End of an era in American politics
Richard M. Daley walked out of city hall in Chicago yesterday for the last time. To say "good riddance" is too simple, and not indicative of the consequential nature of his mayoralty and the corrupt machine he and his father before him ran for nearly half a century.
Reflecting on his legacy, Daley noted an hour or so earlier that he and his brothers carried on the family reputation established by their father, the late Mayor Richard J. Daley, even after some had relegated it to the history books."I'm very proud of taking my father's legacy, and most people, when he died, they thought it was the end of me, and the end of the Daley family," the mayor said of the period after his father's December 1976 death in office. "Of course, they underestimated me, my entire family.
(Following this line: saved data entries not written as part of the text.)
{"formula": "NaBiO2", "sg": "C2/c", "xc": "r2SCAN", "electron DOS mass [m₀]": 0.45, "m*_DOS,h [m₀]": 1.08, "closest approach in energy of the next band to the lowest conduction band in the vicinity of the CBM [eV]": 1.54, "electron effective mass in the lightest direction [m₀]": 0.28, "m*e along the heaviest axis [m₀]": 0.85, "energy of the lowest opposite-spin conduction state above the conduction band minimum [eV]": 0.00}
{"formula": "alpha-MnMoO4", "sg": "C2/m", "xc": "r2SCAN+U+rVV10, without spin-orbit coupling, at 300 K", "electron DOS mass [m₀]": 6.55, "m*_DOS,h [m₀]": 4.89}
{"formula": "titanium sulfide TiS₃", "sg": "P2₁/m, no. 11", "xc": "r2SCAN", "electron DOS mass [m₀]": 1.19, "m*_DOS,h [m₀]": 1.56, "⟨mh*⟩ (r²SCAN) [m₀]": 0.82, "closest approach in energy of the next band to the lowest conduction band in the vicinity of the CBM [eV]": 0.34, "electron effective mass in the lightest direction [m₀]": 0.42, "m*e along the heaviest axis [m₀]": 2.92, "observed": "hole mass = 0.95 m_e (along b, nano-ARPES)"}
{"formula": "Ba₂ZnSi₂O₇", "sg": "C2/c, no. 15", "xc": "r2SCAN+rVV10", "electron DOS mass [m₀]": 0.43, "m*_DOS,h [m₀]": 4.24, "closest approach in energy of the next band to the lowest conduction band in the vicinity of the CBM [eV]": 0.93, "electron effective mass in the lightest direction [m₀]": 0.43, "m*e along the heaviest axis [m₀]": 0.45, "energy of the lowest opposite-spin conduction state above the conduction band minimum [eV]": 0.00}
{"formula": "wurtz-stannite Cu₂HgSiS₄", "xc": "a calculation of effective masses (r2SCAN on HSE06+D3's structure, without spin-orbit coupling)", "electron DOS mass [m₀]": 0.24, "m*_DOS,h [m₀]": 1.34, "avg. mh* [m₀]": 1.11, "closest approach in energy of the next band to the lowest conduction band in the vicinity of the CBM [eV]": 0.49, "electron effective mass in the lightest direction [m₀]": 0.19, "m*e along the heaviest axis [m₀]": 0.37}
{"formula": "barium lanthanum gold sulfide BaLaAuS₃", "sg": "Cmcm, no. 63", "xc": "r2SCAN+rVV10, without spin-orbit coupling, at 300 K", "electron DOS mass [m₀]": 1.21, "m*_DOS,h [m₀]": 0.99}
{"formula": "calcium tin telluride CaSn₄Te₅", "sg": "R3̄m, no. 166", "xc": "r2SCAN", "electron DOS mass [m₀]": 0.35, "m*_DOS,h [m₀]": 0.09, "⟨mh*⟩ (r²SCAN) [m₀]": 0.08, "closest approach in energy of the next band to the lowest conduction band in the vicinity of the CBM [eV]": 0.09, "electron effective mass in the lightest direction [m₀]": 0.27, "m*e along the heaviest axis [m₀]": 0.85}
{"formula": "glaserite-type K₃ScV₂O₈", "xc": "r2SCAN+rVV10", "electron DOS mass [m₀]": 2.57, "m*_DOS,h [m₀]": 8.18, "closest approach in energy of the next band to the lowest conduction band in the vicinity of the CBM [eV]": 0.00, "electron effective mass in the lightest direction [m₀]": 1.29, "m*e along the heaviest axis [m₀]": 3.29, "energy of the lowest opposite-spin conduction state above the conduction band minimum [eV]": 0.00}
{"formula": "LiHgAsO₄", "sg": "I4̄, no. 82", "xc": "r2SCAN", "electron DOS mass [m₀]": 0.48, "m*_DOS,h [m₀]": 25.19, "closest approach in energy of the next band to the lowest conduction band in the vicinity of the CBM [eV]": 4.87, "electron effective mass in the lightest direction [m₀]": 0.46, "m*e along the heaviest axis [m₀]": 0.51, "energy of the lowest opposite-spin conduction state above the conduction band minimum [eV]": 0.00}
{"formula": "Ra₃GeO₅", "sg": "I4/mcm, no. 140", "xc": "r2SCAN", "electron DOS mass [m₀]": 0.31, "m*_DOS,h [m₀]": 6.77, "closest approach in energy of the next band to the lowest conduction band in the vicinity of the CBM [eV]": 1.30, "electron effective mass in the lightest direction [m₀]": 0.29, "m*e along the heaviest axis [m₀]": 0.33, "energy of the lowest opposite-spin conduction state above the conduction band minimum [eV]": 0.00}
{"formula": "yttrium copper telluride YCuTe₂", "sg": "P3m1, no. 156", "xc": "r2SCAN+rVV10", "electron DOS mass [m₀]": 1.59, "m*_DOS,h [m₀]": 0.91, "closest approach in energy of the next band to the lowest conduction band in the vicinity of the CBM [eV]": 1.67, "electron effective mass in the lightest direction [m₀]": 0.44, "m*e along the heaviest axis [m₀]": 1.12, "energy of the lowest opposite-spin conduction state above the conduction band minimum [eV]": 0.00}
{"formula": "In4SiS4", "sg": "Pa-3", "xc": "r2SCAN", "electron DOS mass [m₀]": 0.19, "m*_DOS,h [m₀]": 2.75, "closest approach in energy of the next band to the lowest conduction band in the vicinity of the CBM [eV]": 0.67, "electron effective mass in the lightest direction [m₀]": 0.20, "m*e along the heaviest axis [m₀]": 0.20, "energy of the lowest opposite-spin conduction state above the conduction band minimum [eV]": 0.00}
{"formula": "Sr₂SiS₄", "sg": "P2₁/m, no. 11", "xc": "r2SCAN+rVV10, without spin-orbit coupling, at 300 K", "electron DOS mass [m₀]": 1.11, "m*_DOS,h [m₀]": 2.26}
{"formula": "orthorhombic Cu₂CdGeS₄", "xc": "a calculation of effective masses (r2SCAN on HSE06+D3's structure, without spin-orbit coupling)", "electron DOS mass [m₀]": 0.18, "m*_DOS,h [m₀]": 1.16, "avg. mh* [m₀]": 0.98, "closest approach in energy of the next band to the lowest conduction band in the vicinity of the CBM [eV]": 0.59, "electron effective mass in the lightest direction [m₀]": 0.17, "m*e along the heaviest axis [m₀]": 0.20}
{"formula": "LiNbO3-type ZnSnO₃", "sg": "R3c, no. 161", "xc": "r2SCAN+rVV10", "electron DOS mass [m₀]": 0.23, "m*_DOS,h [m₀]": 7.29, "closest approach in energy of the next band to the lowest conduction band in the vicinity of the CBM [eV]": 4.37, "electron effective mass in the lightest direction [m₀]": 0.23, "m*e along the heaviest axis [m₀]": 0.23, "energy of the lowest opposite-spin conduction state above the conduction band minimum [eV]": 0.00}
{"formula": "double perovskite Ba2YSbO6", "sg": "Fm-3m", "xc": "r2SCAN", "electron DOS mass [m₀]": 0.43, "m*_DOS,h [m₀]": 7.19, "closest approach in energy of the next band to the lowest conduction band in the vicinity of the CBM [eV]": 0.48, "electron effective mass in the lightest direction [m₀]": 0.44, "m*e along the heaviest axis [m₀]": 0.44, "energy of the lowest opposite-spin conduction state above the conduction band minimum [eV]": 0.00}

"Now today, when I'm leaving after 22 years, my brother Bill is chief of staff for the president of the United States," he added, noting his brother John has been the finance chairman of the Cook County Board under several administrations. "I'm very proud of our family, and proud of my father's legacy and proud of another generation's legacy."
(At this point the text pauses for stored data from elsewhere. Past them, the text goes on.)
Computed values

tetragonal CdZnTe₂ (P4̄m2, No. 115) by r²SCAN and r²SCAN+rVV10 => high-frequency dielectric constant ε∞ 7.69, lattice contribution to the permittivity ε_latt 2.82, n 2.77, optical birefringence 0.009, reflectivity below the band gap 0.221, optical polarizability 20.6 Å³ per formula unit
BaSO4 (Cmcm) by HSE06 hybrid DFT => high-frequency dielectric constant ε∞ 2.40, n 1.55, optical birefringence 0.051, reflectivity below the band gap 0.046, optical polarizability 7.75 Å³ per formula unit; vs experimental value: BaSO4 (baryte, Pnma): refractive index = 1.648 (at 589.3 nm, birefringent); BaSO4 (barytes, Pnma): size of the birefringence = 0.012 (at 589 nm, gamma minus alpha)
tetragonal CsZn₄P₃ (P4/mmm, No. 123) by r2SCAN meta-GGA => minimum zinc–phosphorus bond distance d_min 2.39 Å, minimum cesium–phosphorus bond distance d_min 3.72 Å
triclinic C₄H₁₄CaN₂O₇ (P1̄, No. 2), electrons by HSE06 + SOC => peak thermoelectric power factor per relaxation time at room temperature 6.4 ×10¹⁰ W/(m K² s), peak thermoelectric power factor per relaxation time at 600 K 9.3 ×10¹⁰ W/(m K² s), peak thermoelectric power factor per relaxation time at 900 K 11 ×10¹⁰ W/(m K² s)
Ca3Bi2 (P-3m1) by r²SCAN+rVV10 => first moment of the normalized calcium partial phonon density of states 149 1/cm, first moment of the normalized bismuth partial phonon density of states 68 1/cm
Ca6AlN5 (P63/mcm), electrons by r²SCAN + SOC (remark: The undoped crystal's own electrons and holes change the coefficient by 10 μV/K or more up to 10¹⁸ per cm³ at 900 K, and the second set's often at heavier doping and lower temperature too. Those values hang on the gap, and on giving electrons and holes the same relaxation time. r2SCAN usually makes a gap too narrow. HSE06 gives these bands a gap of 1.50 eV) => peak thermoelectric power factor per relaxation time at room temperature 2.5 ×10¹⁰ W/(m K² s), peak thermoelectric power factor per relaxation time at 600 K 7.1 ×10¹⁰ W/(m K² s), peak thermoelectric power factor per relaxation time at 900 K 13 ×10¹⁰ W/(m K² s)
tetragonal CaLa₂S₄ (I4̄2d, No. 122) by r2SCAN meta-GGA => volume per atom 23.6 Å^3/atom
beta-BeO by r2SCAN meta-GGA => first moment of the normalized beryllium partial phonon density of states 688 1/cm, first moment of the normalized oxygen partial phonon density of states 560 1/cm
orthorhombic CaMg₁₄NiO₁₆ (Pmmm, No. 47), for T = 300 K by r²SCAN+U => upper cut-off frequency enclosing 50% of the integrated spectral thermal conductivity κ(ω) 85 1/cm, upper cut-off frequency enclosing 90% of the integrated spectral thermal conductivity κ(ω) 249 1/cm
hexagonal ordered In₀.₂₅Ga₀.₇₅Se (P6₃mc, No. 186), for T = 300 K by r²SCAN+rVV10 => size of cubic forces relative to harmonic forces in per cent for classical thermal motion 18, percentage contribution of four-phonon processes to the scattering of heat-carrying phonons 11, Wigner coherence term as a percentage of total κL 0.00
trigonal BaCa₂As₂ (P3̄m1, No. 164), electrons by HSE06 + SOC => peak thermoelectric power factor per relaxation time at room temperature 11 ×10¹⁰ W/(m K² s), peak thermoelectric power factor per relaxation time at 600 K 28 ×10¹⁰ W/(m K² s), peak thermoelectric power factor per relaxation time at 900 K 48 ×10¹⁰ W/(m K² s)
tetragonal Ba₂Ga₇Sn (P4̄m2, No. 115) by PBEsol + SOC => superconducting gap Δ 0.033 meV, superconducting London penetration depth 46 nm, coherence length in the superconducting state 4200 nm, phonon-enhanced Sommerfeld coefficient 8.8 mJ/(K² mol of formula units), N(EF) for both spins 0.27 per eV per atom, ħω_p 5.1 eV
trigonal LaYO₂(CN₂) (P3m1, No. 156) by r2SCAN meta-GGA => Raman shift Δν̃ of the most intense peak 211 1/cm, percentage of the total Raman spectral area in the strongest line 36, Raman scattering efficiency S of the strongest mode 320 ×10⁻⁹ per cm per sr, Raman efficiency (total) 900 ×10⁻⁹ per cm per sr, orientationally averaged clamped-ion permittivity 3.90
tetragonal BiCu₂GaSe₄ (I4̄2m, No. 121) by r²SCAN and r²SCAN+rVV10 (remark: signs depend on the cell's orientation) => r41^ion 0.58 pm/V, r63^ion -0.66 pm/V
monoclinic Mg₂Sn₃O₈ (C2/m, No. 12), for T = 300 K by r2SCAN meta-GGA => wavenumber below which modes carry 50% of the heat in a polycrystal with 100 nm grains 86 1/cm, wavenumber below which modes carry 90% of the heat in a polycrystal with 100 nm grains 237 1/cm
orthorhombic LiLa₄CuO₈ (Cmmm, No. 65) by r2SCAN meta-GGA => wavenumber of the most intense infrared band 284 1/cm, intensity of the strongest infrared line 2302 km/mol, total integrated IR intensity 11296 km/mol, ωLO,max 733 1/cm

It used to be that all big cities had machines - both Democratic and Republican. The reasons for this are too many to list, but generally, it was a question of having to control millions of people in a confined area. Large metropolitan areas in big European cities were rife with near anarchic conditions - out of control crime, haphazard health conditions, beggars, little justice, and much hopelessness.
Corrupt big city machines like Tammany Hall in New York or the Pendergast machine in Kansas City may have robbed the taxpayer, but they kept the lid on while giving out thousands of jobs to people who probably wouldn't have had one otherwise. They also set up formal social welfare agencies to help the desperately poor under the auspices of club houses and taverns.
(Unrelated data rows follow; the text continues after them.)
Crystal & Symmetry & Method & Result \\
\hline
C$_{9}$H$_{16}$ClCuNO$_{8}$ & P-1, #2 & r2SCAN+rVV10 & field gradient Vzz (N) -2.37 ×10²¹ V/m²; field gradient's asymmetry (N) 0.23; quadrupole coupling size (N) 1.17 MHz; highest NQR line (N) 0.947 MHz; field gradient Vzz (Cu) -13.3 ×10²¹ V/m²; field gradient's asymmetry (Cu) 0.14 \\
Sr$_{2}$Mg$_{12}$Ag$_{5}$ & R-3m, #166 & DFT-r2SCAN & field gradient Vzz (Sr) 1.24 ×10²¹ V/m²; field gradient's asymmetry (Sr) 0.00; quadrupole coupling size (Sr) 9.15 MHz; highest NQR line (Sr) 1.52 MHz \\
RuO$_{2}$F$_{2}$ & P4$_{1}$2$_{1}$2, #92 & DFT-r2SCAN & field gradient Vzz (Ru) -2.19 ×10²¹ V/m²; field gradient's asymmetry (Ru) 0.61; quadrupole coupling size (Ru) 24.3 MHz; highest NQR line (Ru) 6.86 MHz; field gradient Vzz (O) 4.84 ×10²¹ V/m²; field gradient's asymmetry (O) 0.40 \\
C19H15BrN2O & P-1 & r2SCAN+rVV10 & field gradient Vzz (O) 13.0 ×10²¹ V/m²; field gradient's asymmetry (O) 0.39; quadrupole coupling size (O) 8.03 MHz; highest NQR line (O) 2.34 MHz; field gradient Vzz (Br) 74.2 ×10²¹ V/m²; field gradient's asymmetry (Br) 0.04 \\
Cu$_{2}$MgSn$_{3}$S$_{8}$ & R-3m, #166 & DFT-r2SCAN & field gradient Vzz (Cu) 0.47 ×10²¹ V/m²; field gradient's asymmetry (Cu) 0.00; quadrupole coupling size (Cu) 2.52 MHz; highest NQR line (Cu) 1.26 MHz; field gradient Vzz (Mg) 0.011 ×10²¹ V/m²; field gradient's asymmetry (Mg) 0.00 \\
Sr$_{2}$RhCuZn$_{6}$ & Fm-3m, #225 & DFT-r2SCAN & field gradient Vzz (Sr) 0.00 ×10²¹ V/m²; field gradient Vzz (Rh) 0.00 ×10²¹ V/m²; field gradient Vzz (Cu) 0.00 ×10²¹ V/m²; field gradient Vzz (Zn) -11.6 ×10²¹ V/m²; field gradient's asymmetry (Zn) 0.00; quadrupole coupling size (Zn) 34.4 MHz \\
Sc$_{4}$GeSeS$_{2}$ & P2/m, #10 & DFT-r2SCAN & field gradient Vzz (Ge) 0.82 ×10²¹ V/m²; field gradient's asymmetry (Ge) 0.33; quadrupole coupling size (Ge) 3.90 MHz; highest NQR line (Ge) 0.644 MHz; field gradient Vzz (Se) 2.01 ×10²¹ V/m²; field gradient's asymmetry (Se) 0.48 \\
Na$_{3}$LaY$_{2}$Se$_{6}$ & C2/m, #12 & r2SCAN+rVV10 & field gradient Vzz (La) 3.73 ×10²¹ V/m²; field gradient's asymmetry (La) 0.12; quadrupole coupling size (La) 18.6 MHz; highest NQR line (La) 3.97 MHz; field gradient Vzz (Y) 0.67 ×10²¹ V/m²; field gradient's asymmetry (Y) 0.22 \\
RbSrMnCl$_{5}$ & C2/c, #15 & r2SCAN+U+rVV10 & field gradient Vzz (Rb) 4.62 ×10²¹ V/m²; field gradient's asymmetry (Rb) 0.30; quadrupole coupling size (Rb) 14.9 MHz; highest NQR line (Rb) 7.57 MHz; field gradient Vzz (Sr) -6.48 ×10²¹ V/m²; field gradient's asymmetry (Sr) 0.08 \\
CoGa$_{2}$ & I4/mmm, #139 & DFT-r2SCAN & field gradient Vzz (Co) -3.03 ×10²¹ V/m²; field gradient's asymmetry (Co) 0.06; quadrupole coupling size (Co) 30.8 MHz; highest NQR line (Co) 6.60 MHz \\
NbVRh$_{2}$ & P4/mmm, #123 & DFT-r2SCAN & field gradient Vzz (Nb) -1.46 ×10²¹ V/m²; field gradient's asymmetry (Nb) 0.17; quadrupole coupling size (Nb) 11.3 MHz; highest NQR line (Nb) 1.87 MHz; field gradient Vzz (V) 0.72 ×10²¹ V/m²; field gradient's asymmetry (V) 0.30 \\
Ca$_{3}$Te$_{2}$Se & Immm, #71 & r2SCAN+rVV10 & field gradient Vzz (Te) 1.84 ×10²¹ V/m²; field gradient's asymmetry (Te) 0.51; field gradient Vzz (Se) -2.26 ×10²¹ V/m²; field gradient's asymmetry (Se) 0.24 \\
CeFeSi$_{2}$ & P-1, #2 & DFT-r2SCAN & field gradient Vzz (Fe) 3.22 ×10²¹ V/m²; field gradient's asymmetry (Fe) 0.87 \\
Y$_{2}$Mg$_{3}$Ga$_{2}$ & C2/m, #12 & DFT-r2SCAN & field gradient Vzz (Y) -3.87 ×10²¹ V/m²; field gradient's asymmetry (Y) 0.72; field gradient Vzz (Ga) 5.00 ×10²¹ V/m²; field gradient's asymmetry (Ga) 0.03; quadrupole coupling size (Ga) 20.7 MHz; highest NQR line (Ga) 10.3 MHz \\
C$_{16}$H$_{22}$Cl$_{6}$F$_{2}$N$_{2}$Sn & P-1, #2 & r2SCAN+rVV10 & field gradient Vzz (N) 1.78 ×10²¹ V/m²; field gradient's asymmetry (N) 0.75; quadrupole coupling size (N) 0.880 MHz; highest NQR line (N) 0.825 MHz; field gradient Vzz (Sn) 3.42 ×10²¹ V/m²; field gradient's asymmetry (Sn) 0.96 \\
Ni3Mn2Nb(PO4)6 & P1 & r2SCAN+U & field gradient Vzz (Nb) -9.48 ×10²¹ V/m²; field gradient's asymmetry (Nb) 0.30; quadrupole coupling size (Nb) 73.3 MHz; highest NQR line (Nb) 12.1 MHz \\
WGe2 & I4/mmm & DFT-r2SCAN & field gradient Vzz (W) -7.63 ×10²¹ V/m²; field gradient's asymmetry (W) 0.00; field gradient Vzz (Ge) -0.33 ×10²¹ V/m²; field gradient's asymmetry (Ge) 0.00; quadrupole coupling size (Ge) 1.57 MHz; highest NQR line (Ge) 0.262 MHz \\
YThAl$_{6}$ & P-6m2, #187 & DFT-r2SCAN & field gradient Vzz (Y) 0.99 ×10²¹ V/m²; field gradient's asymmetry (Y) 0.00; field gradient Vzz (Th) 4.94 ×10²¹ V/m²; field gradient's asymmetry (Th) 0.00; quadrupole coupling size (Th) 371 MHz; highest NQR line (Th) 111 MHz \\
Ca$_{4}$GeP$_{4}$ & P4$_{2}$/nmc, #137 & DFT-r2SCAN & field gradient Vzz (Ca) 1.31 ×10²¹ V/m²; field gradient's asymmetry (Ca) 0.99; quadrupole coupling size (Ca) 1.29 MHz; highest NQR line (Ca) 0.247 MHz; field gradient Vzz (Ge) 0.097 ×10²¹ V/m²; field gradient's asymmetry (Ge) 0.00 \\
Sr$_{2}$Pd$_{3}$InGe$_{4}$ & P-4m2, #115 & DFT-r2SCAN & field gradient Vzz (Sr) 2.72 ×10²¹ V/m²; field gradient's asymmetry (Sr) 0.54; quadrupole coupling size (Sr) 20.0 MHz; highest NQR line (Sr) 3.26 MHz; field gradient Vzz (In) -4.94 ×10²¹ V/m²; field gradient's asymmetry (In) 0.00 \\
ZrN & P6$_{3}$/mmc, #194 & DFT-r2SCAN & field gradient Vzz (Zr) -0.40 ×10²¹ V/m²; field gradient's asymmetry (Zr) 0.00; quadrupole coupling size (Zr) 1.72 MHz; highest NQR line (Zr) 0.515 MHz; field gradient Vzz (N) -1.42 ×10²¹ V/m²; field gradient's asymmetry (N) 0.00 \\
UNp$_{2}$HfN$_{4}$ & P2/m, #10 & DFT-r2SCAN & field gradient Vzz (Hf) -9.02 ×10²¹ V/m²; field gradient's asymmetry (Hf) 0.23; quadrupole coupling size (Hf) 735 MHz; highest NQR line (Hf) 157 MHz \\
Gd$_{2}$Mn$_{2}$O$_{7}$ & Fd-3m, #227 & r2SCAN+U & field gradient Vzz (Gd) -26.5 ×10²¹ V/m²; field gradient's asymmetry (Gd) 0.00; quadrupole coupling size (Gd) 815 MHz; highest NQR line (Gd) 407 MHz; field gradient Vzz (Mn) 2.27 ×10²¹ V/m²; field gradient's asymmetry (Mn) 0.00 \\
Na6CoCl8 & R-3m & r2SCAN+U & field gradient Vzz (Co) 8.06 ×10²¹ V/m²; field gradient's asymmetry (Co) 0.00; quadrupole coupling size (Co) 81.9 MHz; highest NQR line (Co) 17.5 MHz \\
Rb3YNp2Te6 & C2/m & r2SCAN+rVV10 & field gradient Vzz (Y) -0.30 ×10²¹ V/m²; field gradient's asymmetry (Y) 0.46 \\
TiNb$_{2}$Pt & P4$_{2}$/mmc, #131 & DFT-r2SCAN & field gradient Vzz (Ti) 1.52 ×10²¹ V/m²; field gradient's asymmetry (Ti) 0.00; quadrupole coupling size (Ti) 9.06 MHz; highest NQR line (Ti) 1.94 MHz; field gradient Vzz (Nb) 10.1 ×10²¹ V/m²; field gradient's asymmetry (Nb) 0.01 \\
BaAg$_{2}$SnSe$_{2}$S$_{2}$ & C2, #5 & r2SCAN+rVV10 & field gradient Vzz (Se) 25.8 ×10²¹ V/m²; field gradient's asymmetry (Se) 0.77; field gradient Vzz (S) 11.3 ×10²¹ V/m²; field gradient's asymmetry (S) 0.75; quadrupole coupling size (S) 19.0 MHz; highest NQR line (S) 10.4 MHz \\
LiSmGe$_{2}$ & Pnma, #62 & DFT-r2SCAN & field gradient Vzz (Li) -0.02 ×10²¹ V/m² \\
LiCrP$_{2}$O$_{7}$ & P2$_{1}$, #4 & r2SCAN+U & field gradient Vzz (Li) 0.154 ×10²¹ V/m²; field gradient's asymmetry (Li) 0.78; quadrupole coupling size (Li) 0.149 MHz; highest NQR line (Li) 0.082 MHz; field gradient Vzz (Cr) 1.27 ×10²¹ V/m²; field gradient's asymmetry (Cr) 0.67 \\
La2RhIrGe2 & Pmc21 & DFT-r2SCAN & field gradient Vzz (Rh) 11.4 ×10²¹ V/m²; field gradient's asymmetry (Rh) 0.07 \\
Rh$_{2}$Sb & Pnma, #62 & DFT-r2SCAN & field gradient Vzz (Sb) 10.5 ×10²¹ V/m²; field gradient's asymmetry (Sb) 0.52; quadrupole coupling size (Sb) 138 MHz; highest NQR line (Sb) 39.5 MHz \\
HfZrO & P3m1, #156 & DFT-r2SCAN & field gradient Vzz (Hf) 5.50 ×10²¹ V/m²; field gradient's asymmetry (Hf) 0.00; quadrupole coupling size (Hf) 448 MHz; highest NQR line (Hf) 96.0 MHz; field gradient Vzz (Zr) 1.14 ×10²¹ V/m²; field gradient's asymmetry (Zr) 0.00 \\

As government became more efficient, the need for the big city boss disappeared. By the 1940's most bosses were history - except for Chicago.
Chicago is a hard case largely because the machine always took care of the elites as well as the middle class. It didn't hurt that there has always been an association between organized crime and the city fathers, although the layering today makes it nearly invisible. And Chicago still has, despite Fair Housing laws and court ordered efforts, the most ethnically homogeneous neighborhoods of any big city in the country. This makes it easier for the machine to keep its hands on the levers of power and dole out goodies to its supporters.
Will the Daley legacy endure? Mayor Rahm Emanuel is a creature of the machine but doesn't have the clan connections with city power centers that both Daleys had. It is probable that the machine, grown weaker over the past 20 years, will eventually crumble and disappear as all others before it.
But the Daley name will always be associated with both the greatness and the pettiness of the city of Chicago.